DOCUMENT TEXT
Omelet Mini Joy-Pad For Nintendo Switch – Review

It’s been seven years since the release of the Nintendo Switch, but where some things have changed, others stay the same. The hybrid console is a bestseller for all the right reasons – it’s versatile, ultraportable, and easy to use, with the Joy-Con controller as the glue that holds everything together. 

Geek Review: Omelet Mini Joy-Pad

Yet, the detachable controller is also one of its biggest weaknesses. On top of the dreaded Joy-Con drift on older models, its small and contour-free design brings about discomfort during long gaming sessions, especially for owners with larger hands. Having a proper setup proves vital in making it feel more like a home console, and Malaysia-based Nintendo Switch accessory brand Omelet Gaming has stepped in with a solution. 

The Omelet Mini Joy-Pad, just like the many alternatives before it, seeks to smoothen out the rough edges. Keeping in line with most third-party designs, the device is heftier, bigger, and easier to grip; unlike them, it sports a more unique design language. The company’s latest comes in five colourways: Moon White, Azure Blue, Volt Green, Lemon Yellow, and Sunset Orange, with each side included as an individual package. 

This mix-and-match versatility brings a welcome touch of personality to the console, inviting users to customise however they want. The showstopper, though, is its built-in glow-in-the-dark feature, touted to be the world’s first for a joypad. On paper, that comes across as a cool addition, because there’s no need to apply external components like LED strips or illuminating decals. 

In practice, it fails to stick the landing. The luminescence does show up under ultraviolet (UV) light, but naturally dark environments – such as an unlit room at night – renders it ineffective. At most, there will be a pulsing strip running down near the edge of each controller (not even across the whole grip, mind you), which is especially disappointing to see on a product that considers the glow to be its biggest selling point. 

In fact, it’d have made more sense to incorporate backlight into the buttons instead. Etched in black with a thin font, they can be difficult to locate in places with poor visibility or low light. It’s a real pity, since everything else about the Omelet Mini Joy-Pad easily meets expectations, from build quality to performance.

Geek Review: Omelet Mini Joy-Pad (3)

Contrary to what its plasticky appearance may suggest, the device is decked out with buttons that are firm to the touch, including the triggers. They feel stiffer than those on the original Joy-Con, ditching the familiar mushiness for more solid and tactile feedback. Despite offering more resistance, the Hall-Elite joysticks are also pleasant to use, living up to the promise of a drift-free experience.

EXERCISE DETAILS
Using the review of the Omelet Mini Joy-Pad, give short answers to these:
(a) In which country is Omelet Gaming based?
(b) Which five colourways does the device come in?
(c) What are the joysticks on the device called?

INFORMATION PROVIDED
checked. The members also differ in their sites' own bonding. Each stack has its own density, of 6 to 11 × 10¹³ defects per cm², and no energy is corrected to a lone defect."], "members": [{"member": "TiN(111) with 5.6 more O per nm², 1.3 Å from the electrode's outer plane at interface 2, where O351 had three Ti and one Zr", "note": "In LAK, r²SCAN and PBEsol the oxide's inner atoms hold a little charge at the Fermi level, in the tails of the electrode's states or in states of their own. The clean oxide has filled states of its own in its gap, 1.1 eV under the Fermi level in r²SCAN. With a free spin HSE06 makes a false magnet of this electrode (0.19 μB on its average atom), so its values here have no spin. The oxide's first layer at interface 1 is polarised the other way, which makes a head-to-head wall about 5 Å in, with an extra O atom. The Zr atoms at the head-to-head wall can trap electrons, which then count in the charge state of a defect beside them.", "HSE06": 5.44, "LAK": 5.72, "r²SCAN": 5.76, "PBEsol": 5.41}, {"member": "TiN(111) with 5.6 more O per nm², 1.5 Å from the electrode's outer plane at interface 1, where O146 had three Ti and two Hf", "note": "In r²SCAN N106 has left its own site and taken the O's, so the values include that move, and the vacancy is no longer at the place given. In LAK, r²SCAN and PBEsol the oxide's inner atoms hold a little charge at the Fermi level, in the tails of the electrode's states or in states of their own. The clean oxide has filled states of its own in its gap, 1.1 eV under the Fermi level in r²SCAN. With a free spin HSE06 makes a false magnet of this electrode (0.19 μB on its average atom), so its values here have no spin. The oxide's first layer at interface 1 is polarised the other way, which makes a head-to-head wall about 5 Å in, with an extra O atom. The Zr atoms at the head-to-head wall can trap electrons, which then count in the charge state of a defect beside them.", "HSE06": 4.9, "LAK": 5.0, "r²SCAN": 5.27, "PBEsol": 5.19}, {"member": "TiN(111), 1.1 Å from the electrode's outer plane at interface 1, where O142 had three Ti and one Zr", "note": "In HSE06, LAK, r²SCAN and PBEsol the oxide's inner atoms hold a little charge at the Fermi level, in the tails of the electrode's states or in states of their own. With a free spin HSE06 makes a false magnet of this electrode (0.10 μB on its average atom), so its values here have no spin.", "HSE06": 5.52, "LAK": 5.58, "r²SCAN": 5.72, "PBEsol": 5.48}, {"member": "TiN(111), 1.4 Å from the electrode's outer plane at interface 2, where O355 had three Ti and two Hf", "note": "In HSE06, LAK, r²SCAN and PBEsol the oxide's inner atoms hold a little charge at the Fermi level, in the tails of the electrode's states or in states of their own. With a free spin HSE06 makes a false magnet of this electrode (0.10 μB on its average atom), so its values here have no spin. In LAK and r²SCAN the spins of far atoms differ from the clean stack's, which adds noise to that energy.", "HSE06": 5.11, "LAK": 5.28, "r²SCAN": 5.38, "PBEsol": 5.22}, {"member": "W(001) with 6.0 more O per nm², 1.4 Å from the electrode's outer plane at interface 2, where O250 had two W and one Hf", "note": "In every relaxation with r²SCAN the vacancy hopped or its surroundings rebonded, so those values are of what it became. The place, bonds and peaks given are the first site's, and it may now lie several Å from there. In r²SCAN O273 has left its site, 1.5 Å from the electrode's outer plane at interface 2, for a place 2.6 Å away and 1.4 Å from the electrode's outer plane at interface 2. So the values are of the defect together with that rearrangement. A rebuilt form of this clean stack lies 0.46 eV lower in r²SCAN, and a defect can set that off. Its electron barriers there are 1.29 and 1.70 eV, against 1.24 and 1.69 in the form used here. Another, 0.15 eV under the form used here, has 1.07 and 1.65.", "HSE06": 3.64, "LAK": 3.95, "r²SCAN": 3.91, "PBEsol": 3.69}, {"member": "W(001) with 6.0 more O per nm², 2.1 Å from the electrode's outer plane at interface 1, where O83 had two Zr and one W", "note": "A rebuilt form of this clean stack lies 0.46 eV lower in r²SCAN, and a defect can set that off. Its electron barriers there are 1.29 and 1.70 eV, against 1.24 and 1.69 in the form used here. Another, 0.15 eV under the form used here, has 1.07 and 1.65.", "HSE06": 4.41, "LAK": 4.74, "r²SCAN": 4.72, "PBEsol": 4.5}, {"member": "W(001), 1.9 Å from the electrode's outer plane at interface 2, where O258 had two Zr and one W", "note": "In PBEsol the oxide's inner atoms hold a little charge at the Fermi level, in the tails of the electrode's states or in states of their own. At interface 2 the electrode has drawn O outwards, so that the oxide's outer layers there are rebuilt and have O vacancies of their own.", "HSE06": 5.43, "LAK": 5.31, "r²SCAN": 5.5, "PBEsol": 5.31}, {"member": "W(001), 2.0 Å from the electrode's outer plane at interface 1, where O82 had two Hf and one W", "note": "The barrier's shift is this form's, and not the defect's in general. In r²SCAN another form is 0.05 eV higher, and at this cell's density shifts it by +0.00 eV instead of +0.12. In PBEsol the oxide's inner atoms hold a little charge at the Fermi level, in the tails of the electrode's states or in states of their own. At interface 2 the electrode has drawn O outwards, so that the oxide's outer layers there are rebuilt and have O vacancies of their own.", "HSE06": 5.62, "LAK": 5.7, "r²SCAN": 5.79, "PBEsol": 5.48}], "agreement": {"margin": 0.05, "all methods": {"on_each_member's_sign": {"agree": 8, "disagree": 0}, "on_each_pair's_order": {"agree": 22, "disagree": 1, "too_close_to_tell": 5}}, "LAK against HSE06": {"on_each_member's_sign": {"agree": 8, "disagree": 0}, "on_each_pair's_order": {"agree": 24, "disagree": 1, "too_close_to_tell": 3}, "mean_difference": 0.151, "mean_absolute_difference_as_percent_of_the_mean_size": 3.6, "mean_absolute_difference_in_changes_between_members_as_percent_of_their_mean_size": 23.7}, "r²SCAN against HSE06": {"on_each_member's_sign": {"agree": 8, "disagree": 0}, "on_each_pair's_order": {"agree": 25, "disagree": 0, "too_close_to_tell": 3}, "mean_difference": 0.247, "mean_absolute_difference_as_percent_of_the_mean_size": 4.9, "mean_absolute_difference_in_changes_between_members_as_percent_of_their_mean_size": 14.9}, "PBEsol against HSE06": {"on_each_member's_sign": {"agree": 8, "disagree": 0}, "on_each_pair's_order": {"agree": 25, "disagree": 0, "too_close_to_tell": 3}, "mean_difference": 0.0262, "mean_absolute_difference_as_percent_of_the_mean_size": 2.2, "mean_absolute_difference_in_changes_between_members_as_percent_of_their_mean_size": 21.7}}}, {"quantity": "the shift of the electron barrier at the nearer interface, scaled in proportion to 10¹⁴ defects per cm², in eV", "methods_and_checks": ["Plane-wave PAW DFT, with waves that fade out about a cutoff of 510 eV and end at 561, a shifted 2×2×1 k-mesh and 0.2 eV of Gaussian smearing, extrapolated to none. The meta-GGA r²SCAN relaxed all the atoms, and so did the screened hybrid HSE06 for a defect that was put over 3.5 Å into the oxide. The other values, with the meta-GGA LAK's and the GGA PBEsol's, are single points on r²SCAN's structures. Each functional's last run had a search for lower electronic states, and a free spin unless a note says otherwise. A hybrid gives the oxide the widest gap of these, and is the least suited to the metal. Against 10 measured barriers for electrons, in stacks with stoichiometric interfaces, HSE06 was 1.34 eV off on average (42% of their size), mostly too low. That failed our check, as it did no better between like cases than predicting no change. Against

COMPLETED TASK
(a) Malaysia
(b) Moon White, Azure Blue, Volt Green, Lemon Yellow, and Sunset Orange
(c) Hall-Elite joysticks